Abstract

We study two topics in the renormalisation group theory of quasiperiodic systems, both topics having a number of important applications. Firstly we apply renormalisation techniques to a family of functions we designate quasiperiodic sums and products. These functions link the study of critical phenomena in diverse fields such as the emergence of strange non-chaotic attractors, critical KAM theory, convergence of ergodic averages, and q-series (much used in string theory). In pure mathematics they have also been studied extensively in complex power series analysis, partition theory, and Diophantine approximation. We set these currently dispersed results within a unified framework, and develop a more systematic approach to three key examples. We improve significantly on a series of number-theoretic results obtained by Sierpinsky, Hardy, Hecke, Lang et al; we provide a rigorous proof of some empirically obtained results recently reported by Knill et al (2011-12); and we settle (negatively) an open question of Erdos-Szekeres-Lubinsky dating initially from 1959. Secondly we study the fixed points of quasiperiodic renormalisation. These arise in the study of the Harper equation (almost Mathieu equation), barrier billiards, and a number of other scenarios. We identify the natural setting for their study as a certain class of linear operators (composition sum operators) acting on unbounded (non-Banach) function spaces. We develop the necessary foundations for this theory, and then apply it to construct the space of all fixed points of the golden renormalisation whose singularities are either poles, essential singularities, or logarithmic singularities of a certain simple type. This fixed point space is shown to include previously unknown fixed points.

> REQUIRED WORK:
Use the abstract on quasiperiodic renormalisation to answer these, one numbered line each.
1. How many key examples get a more systematic approach?
2. From what year does the open question of Erdos-Szekeres-Lubinsky initially date?
3. What is the other name given for the Harper equation?

> MATERIAL PROVIDED:
SrMnP2O7 [P21/c]; r2SCAN+U; elastic constant C$_{44}$: 30.5 GPa; elastic constant C$_{55}$: 41.7 GPa; elastic constant C$_{66}$: 42.2 GPa; elastic constant C$_{15}$: 8.7 GPa; elastic constant C$_{25}$: 10.1 GPa; elastic constant C$_{35}$: 3.5 GPa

Computed values

At the RPBE on r2SCAN geometries level, Te on Mo's site at the coherent twin boundary on (112) in Mo (Im-3m) (remark: not checked against measurements) shows a segregation energy (on the site nearest the fault plane, negative if bound) of -0.342 eV and a segregation energy (on the lowest site near the fault, negative if bound) of -0.371 eV.
At the r2SCAN+rVV10 level, zinc blende Al0.67Sc0.33N with compensating vacancies on 4.17% of the cation sites and compensating vacancies on 4.17% of the N sites (stress-free, one quasi-random Al30Sc16N46 cell) (remark: not checked against measurements) shows an energy relative to the wurtzite phase of 130.6 meV per formula unit.
According to ωB97M-V//ωB97X-D3(BJ), the gas-phase dissociation Zr(NMe2)2(OH)⁻ → Zr(NMe2)2⁻ + OH (remark: not checked against measurements) has a dissociation energy at 0 K of 5.38 eV.
According to r2SCAN-D4//ωB97X-D3(BJ), the CH + H⁻ channel of DEA to gaseous CH2 (remark: not checked against measurements) has a thermochemical threshold energy at 0 K of 4.01 eV.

> EXERCISE RESULT:
1. Three
2. 1959
3. The almost Mathieu equation